During the interview, Caesar’s wife of 60 years, Florence, enters the room and he says he would do anything, anything for her. In the book, he explains that she’s the reason that he’s still alive, having stood by him through years of adversity. “She is the most beautiful version of the Rock of Gibralter I will ever see in my life,” he writes.

His new book grew out of a profile that Friedfeld, a Manhattan-based entertainment journalist and film critic, did on Caesar for The Jewish Week in November 2000.

“Sid was really an impresario and cultivator of talent as much as a performer,” Friedfeld comments, noting that Caesar is a natural teacher. “Working with Sid was the most demanding experience and the most rewarding one I have ever had.”

“Too much has been made of the image of him as a sad clown,” he says. “It just isn’t true. As a colleague and friend, he’s an uplifting and inspiring person.”

When asked about a next project, Caesar admits to having none, but recognizes that this response disappoints many people who expect him to keep working and performing.

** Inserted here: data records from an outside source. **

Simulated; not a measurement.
{"formula": "CsSrCdBr5", "space_group": "C2/c", "property": "effective masses", "method": {"name": "r²SCAN+rVV10 without spin–orbit coupling or phonons, as the bare bands' conductivity masses, averaged over each edge's carriers at 300 K", "program": "The DFT code and BoltzTraP2 26.3.1", "known_error": "We have no test on bands as narrow as its holes', whose masses depend strongly on the functional, and whose real carriers often hop as small polarons, while in our tests the electrons' masses of 12 semiconductors were 8% off HSE06's."}, "notes": ["A carrier's mass is the harmonic mean over directions.", "The distance to the next band is the least at one k-point, among the states within 0.1 eV of the edge.", "A density-of-states mass gives the effective density of states at 300 K, and can lie under the conductivity mass where a band isn't parabolic.", "The remaining notes are on the crystal's structure and ground state.", "The gap of a halide in r²SCAN+rVV10 is typically 25 to 35% too narrow, by our tests."], "structure": {"cell": {"a": 9.733, "b": 13.297, "c": 10.553, "beta": 112.19}, "sites": [["Cs", "4e", 0, 0.3538, 0.25], ["Sr", "4a", 0, 0, 0], ["Cd", "4e", 0, 0.6842, 0.25], ["Br", "4e", 0, 0.0924, 0.25], ["Br", "8f", 0.1193, 0.2101, 0.6109], ["Br", "8f", 0.1809, 0.4269, 0.9503]], "relaxed_in": "r²SCAN+rVV10", "starting_structure": "a calculated one from the Alexandria database"}, "values": {"electron_mass_mₑ": 0.46, "electron_masses_by_direction_mₑ": {"along [10−1]": 0.5, "across that direction": 0.44}, "electron_density_of_states_mass_mₑ": 0.45, "effective_density_of_conduction_states_at_300_K_per_cm3": 7.5e+18, "conduction_bottom_at": "Γ", "distance_to_the_next_conduction_band_eV": 0.72, "hole_mass_mₑ": 4.4, "hole_masses_by_direction_mₑ": {"at 17° from the normal to the ab plane": 2.7, "along b": 5.5, "at 17° from a": 8.1}, "hole_density_of_states_mass_mₑ": 3.7, "effective_density_of_valence_states_at_300_K_per_cm3": 1.8e+20, "valence_top_at": "Γ", "distance_to_the_next_valence_band_eV": 0.0}, "ground_state": {"method": "r²SCAN+rVV10", "program": "dft", "energy_above_hull_meV_per_atom": 79, "magnetic_order": "none"}, "run_times": {"this_property": ["r²SCAN+rVV10 single point with band energies, 5 runs (16 atoms, 18 k-points): from 17 s (bands at 33 k-points) to 90 s (bands at 320 k-points) on 16 vCPUs (Intel Xeon), summing to 4.2 min.", "BoltzTraP2, band interpolation and Boltzmann transport (16 atoms, 12 bands, 347 irreducible k-points): 5 s on 4 vCPUs (AMD EPYC).", "Together these used 68 vCPU-minutes."]}}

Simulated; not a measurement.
{"formula": "Mn2CoIn", "space_group": "Imm2", "property": "Bader charges", "method": {"name": "r²SCAN, with Bader's analysis of the density", "program": "our DFT code", "known_error": "In our tests on over 100 crystals, our DFT code's and VASP's mean charges of an element differed by 0.01 e in the median, and by about 0.3 e at most, in perchlorates, where our DFT code's match a calculation with all the electrons."}, "notes": ["Sites are numbered by element in the order of the structure's list, and are given only where an element's atoms differ by 0.05 e or more.", "A Bader charge is not an oxidation state: in a salt it's usually smaller, and in an alloy it also counts how the atoms share the space.", "Our own script averages the atoms' charges, and gives any maximum of the density on a bond between two like atoms of a non-metal or metalloid to those atoms.", "Electrons between the atoms, as in an electride, count as an atom's unless the density has a maximum there.", "The remaining notes are on the crystal's structure and ground state.", "r²SCAN puts the magnetic metals Cr, Fe and Co too low in energy beside many of their compounds, so one that has been made can seem unstable, most of all where that element is among its competing phases.", "r²SCAN can give a metal moments that are too large, or that the real one lacks, and can choose the wrong order.", "r²SCAN's large moments on Mn made several metals' volumes over 5% too large in our tests."], "caution": "The crystal's structure or ground state is in some doubt; see the notes after the results.", "structure": {"cell": {"a": 3.29, "b": 4.349, "c": 8.462}, "sites": [["Mn", "2a", 0, 0, 0], ["Mn", "2b", 0, 0.5, 0.2471], ["Co", "2a", 0, 0, 0.5163], ["In", "2b", 0, 0.5, 0.7646]], "relaxed_in": "r²SCAN", "starting_structure": "a calculated one from the Materials Project"}, "values": {"mean_charges_e": {"Mn": 0.31, "Co": -0.41, "In": -0.21}, "charges_of_unlike_sites_e": {"Mn1": 0.34, "Mn2": 0.27}, "mean_basin_volumes_Å3": {"Mn": 13.5, "Co": 15.0, "In": 18.6}}, "ground_state": {"method": "r²SCAN", "program": "our DFT code", "energy_above_hull_meV_per_atom": 124, "magnetic_order": "antiferromagnetic"}, "notes_on_the_results": {"notes": ["The remaining notes are on the crystal's structure and ground state.", "The crystal's relaxation began in space group F-43m with 4 atoms in the primitive cell, and didn't keep that symmetry.", "Against the structure on which the magnetic orders were first compared, the lowest one's relaxation strains the crystal by up to 35.1% and shifts atoms by up to 0.07 Å."]}, "run_times": {"this_property": ["Our DFT code, r²SCAN single point with Bader charges (8 atoms, 704 k-points, spin-polarised): 28 s on 16 vCPUs (AMD EPYC)."]}}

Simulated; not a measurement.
{"formula": "HfMo3Fe8", "space_group": "P3m1", "property": "orbital make-up of the electronic states", "method": {"name": "r²SCAN, with Löwdin's projections of the states", "program": "our DFT code", "known_error": "In our tests on 61 crystals, our DFT code and VASP agreed within 0.05 eV on a centre and 1 point on a share nine times in ten, but another choice of orbitals often changes a share by 10 to 60% of itself, and typically moves a centre by 0.1 eV, or by 0.3 for an early metal's d and 0.7 for a metal's p."}, "notes": ["Our DFT code projects the states on free atoms' orbitals, made orthogonal by Löwdin's method, and our own script averages over energy, so counts and shares are approximate.", "A shell's centre is the mean energy of the middle 80% of its filled states, over all its element's atoms, and its marks are the means around their 10% and 90% points. Its count includes its share of the bonds, so a formally empty shell has one too.", "Energies are from the Fermi level, and states are counted down to −12 eV, or −17 for Hf 5d and Mo 4d. A shell may have gaps between its marks, so its centre is a mean and needn't be a level. Weight in a distant band can pull a mark far out, and the centre too.", "Densities of states are of both spins, and are converged to about 5%, except beside narrow peaks and in dips. Those at the Fermi level are averaged over about 0.1 eV, so beside a steep edge they take in its tail.", "The rest of the states lies in shells that aren't named, such as most elements' outer s, or in no orbital, as between the atoms. Most metals' empty p shells aren't projected on, so their neighbours' counts and shares take in part of that weight.", "These states are calculated without spin–orbit coupling, which would split Hf 5d.", "The remaining notes are on the crystal's structure and ground state.", "r²SCAN puts the magnetic metals Cr, Fe and Co too low in energy beside many of their compounds, so one that has been made can seem unstable, most of all where that element is among its competing phases.", "r²SCAN can give a metal moments that are too large, or that the real one lacks, and can choose the wrong order."], "structure": {"cell": {"a": 4.851, "c": 7.912}, "sites": [["Hf", "1a", 0, 0, 0], ["Mo", "1a", 0, 0, 0.3883], ["Mo", "1b", "1/3", "2/3", 0.4979], ["Mo", "1b", "1/3", "2/3", 0.8686], ["Fe", "1c", "2/3", "1/3", 0.4374], ["Fe", "1c", "2/3", "1/3", 0.9363], ["Fe", "3d", 0.4976, 0.5024, 0.1911], ["Fe", "3d", 0.8353, 0.1647, 0.6854]], "relaxed_in": "r²SCAN", "starting_structure": "a calculated one from the Alexandria database"}, "values": {"filled_shells": {"Hf 5d": {"electrons_per_atom": 3.2, "centre_eV": -2.34, "lower_mark_eV": -4.7, "upper_mark_eV": -0.5}, "Mo 4d": {"electrons_per_atom": 5.4, "centre_eV": -2.15, "lower_mark_eV": -4.5, "upper_mark_eV": -0.4}, "Fe 3d": {"electrons_per_atom": 6.7, "centre_eV": -2.62, "lower_mark_eV": -4.5, "upper_mark_eV": -0.9}}, "states_at_the_fermi_level_per_eV_per_atom": 0.63, "mean_states_per_eV_per_atom_in_ranges_from_the_fermi_level": {"−1.5 to 0 eV": 1.32, "−0.3 to 0 eV": 0.82, "0 to 0.3 eV": 0.58, "0 to 1.5 eV": 0.8}, "shares_at_the_fermi_level_percent": {"Fe 3d": 49, "Mo 4d": 34, "Hf 5d": 6, "the rest": 10}, "states_at_the_fermi_level_per_eV_per_atom_of_its_element": {"Hf 5d": 0.45, "Mo 4d": 0.87, "Fe 3d": 0.47}}, "ground_state": {"method": "r²SCAN", "program": "our DFT code", "energy_above_hull_meV_per_atom": 126, "magnetic_order": "ferromagnetic"}, "notes_on_the_results": {"notes": ["Within 1.5 eV of the Fermi level the density of states, per eV and atom and averaged over about 0.1 eV, is highest (1.98) at −1.15 eV. Within 1.5 eV of the Fermi level it is lowest (0.53) at +1.45 eV."]}, "run_times": {"this_property": ["Our DFT code, r²SCAN single point with density of states (12 atoms, 405 k-points, 2,304-point k-mesh for the density of states, spin-polarised): 1.7 min on 16 vCPUs (AMD EPYC)."]}}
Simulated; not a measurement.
{"formula": "Sc2HfSe4", "space_group": "Cmmm", "property": "electric field gradients and quadrupole couplings", "method": {"name": "r²SCAN", "program": "dft", "known_error": "In our tests on 74 crystals, 83 quadrupole couplings of various elements lay typically 10% from the measured ones, and within 25% four times in five, though small ones can be far off."}, "notes": ["The gradients are for atoms at rest. Vzz is the tensor's principal value of largest size. A coupling is the size of eQVzz/h, for the isotope's tabulated quadrupole moment Q (Stone, IAEA, INDC(NDS)-0833, 2021). A site's number counts its element's sites in the structure's order.", "Spin–orbit coupling is left out, which can move the gradients at and beside Hf. In our tests it moved some heavy elements' by next to nothing, and Bi's in Bi₂Se₃ by over half."], "caution": "Some of these results are doubtful; see the notes after them.", "values": {"sites": {"Sc": {"Vzz_1e21_V_per_m2": -1.04, "asymmetry": 0.35, "Vzz_axis": "at 26° to its shortest bond (to Se)", "isotope": "45Sc", "quadrupole_coupling_size_MHz": 5.54, "highest_NQR_line_MHz": 1.17}, "Hf": {"Vzz_1e21_V_per_m2": -4.73, "asymmetry": 0.14, "isotope": "177Hf", "quadrupole_coupling_size_MHz": 385, "highest_NQR_line_MHz": 82.4}, "Se1": {"Vzz_1e21_V_per_m2": -0.34, "asymmetry": 0.16}, "Se2": {"Vzz_1e21_V_per_m2": -0.61, "asymmetry": 0.98}}}, "structure": {"cell": {"a": 7.746, "b": 10.721, "c": 3.791}, "sites": [["Sc", "4e", 0.25, 0.25, 0], ["Hf", "2c", 0.5, 0, 0.5], ["Se", "4g", 0.2514, 0, 0], ["Se", "4j", 0, 0.2452, 0.5]], "relaxed_in": "r²SCAN", "starting_structure": "a calculated one, made by putting other elements into a structure from the Materials Project or the Crystallography Open Database and relaxing it with the learned potential PET-OMat"}, "ground_state": {"method": "r²SCAN", "program": "dft", "energy_above_hull_meV_per_atom": 20, "magnetic_order": "none"}, "notes_on_the_results": {"notes": ["At Hf, Se1 and Se2, a coarser mesh of k-points may change the gradient by up to a quarter, or by 0.04 × 10²¹ V/m² where it is small.", "Where the asymmetry is near 1, Vzz's sign and axis say little."]}, "run_times": {"this_property": ["r²SCAN single point with electric field gradients, 2 runs (7 atoms): 13 s (1,152 k-points) and 26 s (2,496 k-points) on 16 vCPUs (AMD EPYC)."]}}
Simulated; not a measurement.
{"formula": "ScCrC2", "space_group": "P6_3/mmc", "property": "Bader charges", "method": {"name": "r²SCAN, with Bader's analysis of the density", "program": "our DFT code", "known_error": "In our tests on over 100 crystals, our DFT code's and VASP's mean charges of an element differed by 0.01 e in the median, and by about 0.3 e at most, in perchlorates, where our DFT code's match a calculation with all the electrons."}, "notes": ["A Bader charge is not an oxidation state: in a salt it's usually smaller, and in an alloy it also counts how the atoms share the space.", "Our own script averages the atoms' charges, and gives any maximum of the density on a bond between two like atoms of a non-metal or metalloid to those atoms.", "Electrons between the atoms, as in an electride, count as an atom's unless the density has a maximum there.", "The remaining notes are on the crystal's structure and ground state.", "r²SCAN puts the magnetic metals Cr, Fe and Co too low in energy beside many of their compounds, so one that has been made can seem unstable, most of all where that element is among its competing phases.", "r²SCAN can give a metal moments that are too large, or that the real one lacks, and can choose the wrong order."], "values": {"mean_charges_e": {"Sc": 1.67, "Cr": 1.08, "C": -1.38}, "mean_basin_volumes_Å3": {"Sc": 9.5, "Cr": 9.3, "C": 11.4}}, "structure": {"cell": {"a": 3.266, "c": 9.005}, "sites": [["Sc", "2a", 0, 0, 0], ["Cr", "2c", "1/3", "2/3", 0.25], ["C", "4f", "1/3", "2/3", 0.6652]], "relaxed_in": "r²SCAN", "starting_structure": "a calculated one from the Materials Project"}, "ground_state": {"method": "r²SCAN", "program": "our DFT code", "energy_above_hull_meV_per_atom": 1, "magnetic_order": "antiferromagnetic"}, "run_times": {"this_property": ["Our DFT code, r²SCAN single point with Bader charges (16 atoms, 528 k-points, spin-polarised): 74 s on 16 vCPUs (Intel Xeon)."]}}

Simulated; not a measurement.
{"formula": "Cu5CrCl12", "space_group": "C2/m", "property": "magnetic ground state among collinear orders", "method": {"name": "r²SCAN+U+rVV10 (U = 3 eV on Cu and 1 eV on Cr)", "program": "dft", "known_error": "On oxides and halides with a U in our tests, it told rightly whether a magnet has a net moment or is an antiferromagnet in 158 of 184, missed measured ordered moments by 0.3 μB on average, and gave an order to 10 of 11 that really have none. Its competing phases and elements may have used any of our builds. Put on one zero, their energies agreed within 0.13 meV per atom in nine of ten, but about one magnetic run in fifty ended in another state."}, "notes": ["The moments are spins alone, and a site's is that within a sphere whose radius is about 0.4 of its atom's shortest bond.", "A label such as Cu1 counts that element's sites, in the structure's order.", "In our tests on five chlorides and bromides, the gap in r²SCAN with a U was up to 1.5 eV too narrow."], "caution": "Some of these results are doubtful; see the notes after them.", "structure": {"cell": {"a": 6.47, "b": 10.039, "c": 11.81, "beta": 102.99}, "sites": [["Cu", "2a", 0, 0, 0], ["Cu", "4g", 0, 0.3329, 0], ["Cu", "4h", 0, 0.1689, 0.5], ["Cr", "2d", 0, 0.5, 0.5], ["Cl", "4i", 0.1358, 0, 0.3938], ["Cl", "4i", 0.3299, 0, 0.8816], ["Cl", "8j", 0.0831, 0.3361, 0.3779], ["Cl", "8j", 0.1685, 0.1668, 0.1189]], "relaxed_in": "r²SCAN+U+rVV10 (U = 3 eV on Cu and 1 eV on Cr)", "starting_structure": "a calculated one from the Alexandria database"}, "values": {"magnetic_order": "antiferromagnetic", "kind_of_order_is_decided_in_this_method": true, "net_moment_μB_per_formula_unit": 0.0, "site_moments_μB": {"Cu1": [0.58, -0.58], "Cu2": [0.58, -0.58], "Cu3": [0.33, -0.33], "Cr": [2.71, -2.71], "Cl3": [0.04, -0.04], "Cl4": [0.16, -0.16]}, "list_of_orders": [{"order": "the ground state's order (spins opposed in none of the Cu1–Cu2 pairs at 3.35 Å, all of the Cu2–Cu2 pairs at 3.35 Å, all of the Cr–Cu1 pairs at 6.07 Å and half of the Cr–Cu2 pairs at 6.13 Å)", "energy_meV_per_magnetic_atom": -3.4}, {"order": "spins opposed in half of the Cu1–Cu2 pairs at 3.35 Å, none of the Cu2–Cu2 pairs at 3.35 Å, half of the Cr–Cu1 pairs at 6.07 Å and none of the Cr–Cu2 pairs at 6.13 Å", "energy_meV_per_magnetic_atom": -3.0}, {"order": "spins opposed in none of the Cu1–Cu2 pairs at 3.35 Å, all of the Cu2–Cu2 pairs at 3.35 Å, none of the Cr–Cu1 pairs at 6.07 Å and half of the Cr–Cu2 pairs at 6.13 Å", "energy_meV_per_magnetic_atom": -2.7}, {"order": "parallel spins", "energy_meV_per_magnetic_atom": 0}]}, "ground_state": {"method": "r²SCAN+U+rVV10", "program": "dft", "energy_above_hull_meV_per_atom": 15}, "notes_on_the_results": {"notes": ["By their coarse meshes of k-points, the list's energies can be several meV off.", "Spins are opposed in all of the Cu2–Cu2 pairs at 3.35 Å and in half at 3.64 Å. The spins form (111) layers 1.5 Å apart, three up and three down.", "This is the lowest state found from 16 collinear starts. The list's distances and energies, per magnetic atom, are from rougher runs with fewer k-points, on the structure relaxed from parallel spins. With the two compared states relaxed and with the full k-points, this state lies 3.6 meV per magnetic atom below parallel spins. The list leaves out further states, from −1.7 up. The atoms that count as magnetic here are 3/5 of the Cu and all of the Cr.", "In its magnetic order, a distortion shifts atoms by up to 0.01 Å, which is averaged out in the structure that is given.", "The electrons with a U may settle in several states, and this is the lowest that a search found in this cell."]}}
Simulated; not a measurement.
{"formula": "TaPt5", "space_group": "Cmmm", "property": "orbital make-up of the electronic states", "method": {"name": "r²SCAN, with Löwdin's projections of the states", "program": "our DFT code", "known_error": "In our tests on 61 crystals, our DFT code and VASP agreed within 0.05 eV on a centre and 1 point on a share nine times in ten, but another choice of orbitals often changes a share by 10 to 60% of itself, and typically moves a centre by 0.1 eV, or by 0.3 for an early metal's d and 0.7 for a metal's p."}, "notes": ["Our DFT code projects the states on free atoms' orbitals, made orthogonal by Löwdin's method, and our own script averages over energy, so counts and shares are approximate.", "A shell's centre is the mean energy of the middle 80% of its filled states, over all its element's atoms, and its marks are the means around their 10% and 90% points. Its count includes its share of the bonds, so a formally empty shell has one too.", "Energies are from the Fermi level, and states are counted down to −12 eV, or −17 for Ta 5d. A shell may have gaps between its marks, so its centre is a mean and needn't be a level. Weight in a distant band can pull a mark far out, and the centre too.", "Densities of states are of both spins, and are converged to about 5%, except beside narrow peaks and in dips. Those at the Fermi level are averaged over about 0.1 eV, so beside a steep edge they take in its tail.", "The rest of the states lies in shells that aren't named, such as most elements' outer s, or in no orbital, as between the atoms. Most metals' empty p shells aren't projected on, so their neighbours' counts and shares take in part of that weight.", "These states are calculated without spin–orbit coupling, which would split Pt 5d and Ta 5d."], "values": {"filled_shells": {"Ta 5d": {"electrons_per_atom": 3.7, "centre_eV": -4.2, "lower_mark_eV": -6.9, "upper_mark_eV": -1.3}, "Pt 5d": {"electrons_per_atom": 8.9, "centre_eV": -3.77, "lower_mark_eV": -6.4, "upper_mark_eV": -1.2}}, "states_at_the_fermi_level_per_eV_per_atom": 0.68, "mean_states_per_eV_per_atom_in_ranges_from_the_fermi_level": {"−1.5 to 0 eV": 0.74, "−0.3 to 0 eV": 0.76, "0 to 0.3 eV": 0.66, "0 to 1.5 eV": 0.56}, "shares_at_the_fermi_level_percent": {"Pt 5d": 75, "Ta 5d": 12, "the rest": 13}, "states_at_the_fermi_level_per_eV_per_atom_of_its_element": {"Ta 5d": 0.49, "Pt 5d": 0.61}}, "structure": {"cell": {"a": 3.931, "b": 11.835, "c": 4.01}, "sites": [["Ta", "2a", 0, 0, 0], ["Pt", "2c", 0.5, 0, 0.5], ["Pt", "4i", 0, 0.3416, 0], ["Pt", "4j", 0, 0.1645, 0.5]], "relaxed_in": "r²SCAN", "starting_structure": "a calculated one from the Alexandria database"}, "ground_state": {"method": "r²SCAN", "program": "our DFT code", "energy_above_hull_meV_per_atom": 9, "magnetic_order": "none"}, "notes_on_the_results": {"notes": ["Within 1.5 eV of the Fermi level the density of states, per eV and atom and averaged over about 0.1 eV, is highest (1.11) at the lower end of that range. Within 1.5 eV of the Fermi level it is lowest (0.25) at +0.55 eV."]}, "run_times": {"this_property": ["Our DFT code, r²SCAN single point with density of states (6 atoms, 900 k-points, 5,184-point k-mesh for the density of states): 24 s on 16 vCPUs (AMD EPYC)."]}}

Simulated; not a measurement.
{"formula": "Y3Co2Zn4", "space_group": "C2/m", "property": "altermagnetism and spin splitting", "method": {"name": "r²SCAN", "program": "dft", "known_error": "Its classing of a given order agreed with a second analysis for all 137 antiferromagnets in our tests, so it is as sure as the calculated order and structure."}, "notes": ["The remaining notes are on the crystal's structure and ground state.", "r²SCAN puts the magnetic metals Cr, Fe and Co too low in energy beside many of their compounds, so one that has been made can seem unstable, most of all where that element is among its competing phases.", "r²SCAN can give a metal moments that are too large, or that the real one lacks, and can choose the wrong order."], "values": {"is_altermagnet": false, "largest_spin_moment_within_a_sphere_μB": 1.61}, "structure": {"cell": {"a": 10.603, "b": 4.167, "c": 8.398, "beta": 110.76}, "sites": [["Y", "2a", 0, 0, 0], ["Y", "4i", 0.3235, 0, 0.3421], ["Co", "4i", 0.3931, 0, 0.7283], ["Zn", "4i", 0.0495, 0, 0.3832], ["Zn", "4i", 0.2838, 0, 0.9454]], "relaxed_in": "r²SCAN", "starting_structure": "a calculated one from the Alexandria database"}, "ground_state": {"method": "r²SCAN", "program": "dft", "energy_above_hull_meV_per_atom": 116, "magnetic_order": "antiferromagnetic"}, "notes_on_the_results": {"notes": ["In the calculated order, spins are parallel out to 4.17 Å, and opposed in all of the Co–Co pairs at 4.32 Å and in all at 4.47 Å. The real crystal's pattern can be another.", "It isn't an altermagnet, since an inversion takes one spin's atoms to the other's, which makes the two spins' bands the same at every k-point. None of the orders that were searched is one."]}}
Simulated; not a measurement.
{"formula": "Nb2VIr", "space_group": "P4_2/mmc", "property": "Mössbauer parameters", "of": {"nucleus": "193Ir"}, "method": {"name": "r²SCAN", "program": "our DFT code", "known_error": "In our tests its isomer shifts missed 7 measured ones by 0.12 mm/s on average, of a range of 2.5, but none was in an alloy."}, "notes": ["The parameters are for atoms at rest. They are calculated with harder PAW data than usual. Velocities are for the γ ray of 73 keV. The splitting has the sign of eQVzz, for the ground level's tabulated quadrupole moment Q of +751 mb (Stone, IAEA, INDC(NDS)-0833, 2021).", "The hyperfine field rests on the calculated magnetic order, leaves out its orbital and dipolar parts, which can be as large, and isn't given as a value. It has hardly been tested at this nucleus, and may be several times off.", "The isomer shift is against Ir metal, from the density at the nucleus by a straight line that is fitted to the measured shifts of 7 sites. So few sites make the known error itself unsure, and five of them are complex ions, which we calculated in salts of our own choice. We have compared this nucleus's splitting with measurement in only one oxide, where they agreed.", "Spin–orbit coupling is left out, which can move the gradients at and beside Ir. In our tests it moved some heavy elements' by next to nothing, and Bi's in Bi₂Se₃ by over half.", "The gradients are those of the magnetic state, whose order, uneven filling of the orbitals or slight distortion can give a site a gradient or an asymmetry that the structure's symmetry forbids.", "In our repeats, our DFT code's and VASP's largest splittings of this nucleus differed by over a quarter in 8 of 34 crystals."], "caution": "The crystal's structure or ground state is in some doubt; see the notes after the results.", "structure": {"cell": {"a": 5.054, "c": 5.012}, "sites": [["Nb", "4j", 0.2522, 0, 0], ["V", "2f", 0.5, 0.5, 0.25], ["Ir", "2c", 0, 0.5, 0]], "relaxed_in": "r²SCAN", "starting_structure": "a calculated one from the Open Quantum Materials Database"}, "values": {"sites": {"Ir": {"isomer_shift_mm_per_s": 1.82, "contact_hyperfine_field_T": null}}}, "ground_state": {"method": "r²SCAN", "program": "our DFT code", "energy_above_hull_meV_per_atom": 76, "magnetic_order": "antiferromagnetic", "kind_of_order_is_decided_in_this_method": false}, "notes_on_the_results": {"notes": ["At Ir the calculation gives a contact hyperfine field of zero.", "By Löwdin's projections, Ir's d orbitals hold 7.83 electrons, and dxy + dx²−y² − (dxz + dyz)/2 − dz² is −0.03, with z along the axis of Vzz. These counts move charge from anions to cations, so they compare only between sites with like neighbours, and to about 0.03 electron. A positive imbalance makes Vzz more positive, but uneven p orbitals, which aren't counted, often outweigh it.", "The remaining notes are on the crystal's structure and ground state.", "The magnetic order is undecided, since the lowest states are too close to rank with confidence. Only some starts reach its moments, and DFT often gives such a metal moments that the real one lacks, so this one's may not be real."]}, "run_times": {"this_property": ["Our DFT code, r²SCAN single point with electric field gradients, 2 runs (8 atoms, spin-polarised, 800 eV cutoff): 4.1 min (1,458 k-points) and 7.6 min (3,136 k-points) on 16 vCPUs (Intel Xeon).", "Our DFT code, r²SCAN single point (8 atoms, 686 k-points, spin-polarised): 3.9 min on 4 vCPUs (Intel Xeon).", "Together these used 3.4 vCPU-hours."]}}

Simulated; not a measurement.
{"formula": "WRh5", "space_group": "Cmmm", "property": "electric field gradients and quadrupole couplings", "method": {"name": "r²SCAN", "program": "dft", "known_error": "In our tests on 74 crystals, 83 quadrupole couplings of various elements lay typically 10% from the measured ones, and within 25% four times in five, though small ones can be far off."}, "notes": ["The gradients are for atoms at rest. Vzz is the tensor's principal value of largest size. A site's number counts its element's sites in the structure's order.", "Spin–orbit coupling is left out, which can move the gradients at and beside W. In our tests it moved some heavy elements' by next to nothing, and Bi's in Bi₂Se₃ by over half.", "We haven't compared a gradient at W with measurement, so the known error doesn't cover it."], "caution": "Some of these results are doubtful; see the notes after them.", "structure": {"cell": {"a": 3.832, "b": 11.38, "c": 3.854}, "sites": [["W", "2a", 0, 0, 0], ["Rh", "2c", 0.5, 0, 0.5], ["Rh", "4i", 0, 0.3402, 0], ["Rh", "4j", 0, 0.1651, 0.5]], "relaxed_in": "r²SCAN", "starting_structure": "a calculated one from the Alexandria database"}, "values": {"sites": {"W": {"Vzz_1e21_V_per_m2": 5.34, "asymmetry": 0.66}, "Rh1": {"Vzz_1e21_V_per_m2": -2.17, "asymmetry": 0.33, "Vzz_axis": "along b"}, "Rh2": {"Vzz_1e21_V_per_m2": 1.97, "asymmetry": 0.96, "Vzz_axis": "along b"}, "Rh3": {"Vzz_1e21_V_per_m2": -1.0, "asymmetry": 0.72, "Vzz_axis": "along a"}}}, "ground_state": {"method": "r²SCAN", "program": "dft", "energy_above_hull_meV_per_atom": 0, "magnetic_order": "none"}, "notes_on_the_results": {"notes": ["By Löwdin's projections, Rh1's d orbitals hold 8.17 electrons, and dxy + dx²−y² − (dxz + dyz)/2 − dz² is +0.01, with z along the axis of Vzz; Rh2's d orbitals hold 8.20 electrons, and dxy + dx²−y² − (dxz + dyz)/2 − dz² is −0.01, with z along the axis of Vzz; Rh3's d orbitals hold 8.20 electrons, and dxy + dx²−y² − (dxz + dyz)/2 − dz² is +0.01, with z along the axis of Vzz. These counts move charge from anions to cations, so they compare only between sites with like neighbours, and to about 0.03 electron. A positive imbalance makes Vzz more positive, but uneven p orbitals, which aren't counted, often outweigh it.", "At W, a coarser mesh of k-points may change the gradient by up to a quarter, or by 0.04 × 10²¹ V/m² where it is small.", "Where the asymmetry is near 1, Vzz's sign and axis say little."]}, "run_times": {"this_property": ["r²SCAN single point with electric field gradients (6 atoms, 4,500 k-points): 17 s on 16 vCPUs (AMD EPYC).", "r²SCAN single point with electric field gradients (6 atoms, 2,112 k-points): 30 s on 4 vCPUs (AMD EPYC).", "r²SCAN single point (6 atoms, 972 k-points): 17 s on 4 vCPUs (AMD EPYC).", "Together these used 7.7 vCPU-minutes."]}}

He is involved in digitally remastering the old television shows for release in DVD format. Because he didn’t want the shows to be cut or edited, he never agreed to any sort of television syndication. But now many of the shows are available for home viewing, for fans old and new.

Caesar lives in Beverly Hills and still gets together with his writer buddies regularly. “If I’ve learned anything over the years,” he writes, “it’s that a little laughter is good for the soul.”